§ The problem: In the diff for include/musique.hh, what is the name of the struct whose added lines define an enum containing Division_By_Zero?

Error reporting improvement for number operations; added power operator

include/musique.hh

@@ -184,6 +184,16 @@ namespace errors
 		} type;
 	};
 
+	struct Arithmetic
+	{
+		enum Type
+		{
+			Division_By_Zero,
+			Fractional_Modulo,
+			Unable_To_Calculate_Modular_Multiplicative_Inverse
+		} type;
+	};
+
 	/// Collection of messages that are considered internal and should not be printed to the end user.

§ Data excerpt:
Calculations on HfMo2 (I4/mmm, No. 139) with r2SCAN yield a 5d orbital population per Hf atom (occupied states) of 3.0, an occupied Hf 5d band center relative to the Fermi level of -1.94 eV, a 4d orbital population per Mo atom (occupied states) of 5.3 and an occupied Mo 4d band center relative to the Fermi level of -2.06 eV. Calculations on NbCo3Al2 (P4/mmm, No. 123) with r2SCAN yield a slope of ln(magnetic moment) vs. ln(volume) of 3.48 and a K of 158 GPa. Calculations on KCr3S5 (C2/m, No. 12) with r²SCAN shifted to the HSE06 gap yield a zero-frequency electronic refractive index of 2.74, a clamped-ion dielectric permittivity ε(∞) of 7.52, a refractive index at 589 nm of 3.11, a birefringence in the long-wavelength limit of 0.159, a birefringence at 589 nm of 0.245 and a threshold energy for direct absorption of 1 per micrometer of 2.48 eV. Calculations on Y2Rh5GaB2 (P4/mbm, No. 127) with r2SCAN yield a minimum Rh–B interatomic distance of 2.23 Å, a minimum Rh–Ga interatomic distance of 2.69 Å and a minimum Y–B interatomic distance of 2.70 Å. With r2SCAN, we obtain for SrCa12 (I4/mmm, No. 139) an average atomic basin volume of strontium from Bader analysis of 33.4 Å³ and an average atomic basin volume of calcium from Bader analysis of 38.6 Å³. Calculations on ordered Mg0.5Cd0.5Te (I-42d, No. 122) with r²SCAN+rVV10 yield an avg. Bader charge (Mg) of 1.60 e, an avg. Bader charge (Cd) of 0.62 e and an avg. Bader charge (Te) of -1.11 e. Calculations on C22H29BO4 (P1, No. 1) with r²SCAN+rVV10 yield a volume per atom of 8.7 Å³/atom. Calculations on TbDyS2Cl2 (Pmm2, No. 25) with r²SCAN+rVV10 shifted to the HSE06 gap yield a zero-frequency electronic refractive index of 2.10, a clamped-ion dielectric permittivity ε(∞) of 4.40, a refractive index at 589 nm of 2.18, a birefringence in the long-wavelength limit of 0.180, a birefringence at 589 nm of 0.226 and an Abbe value of 19.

§ Answer to the exercise: Arithmetic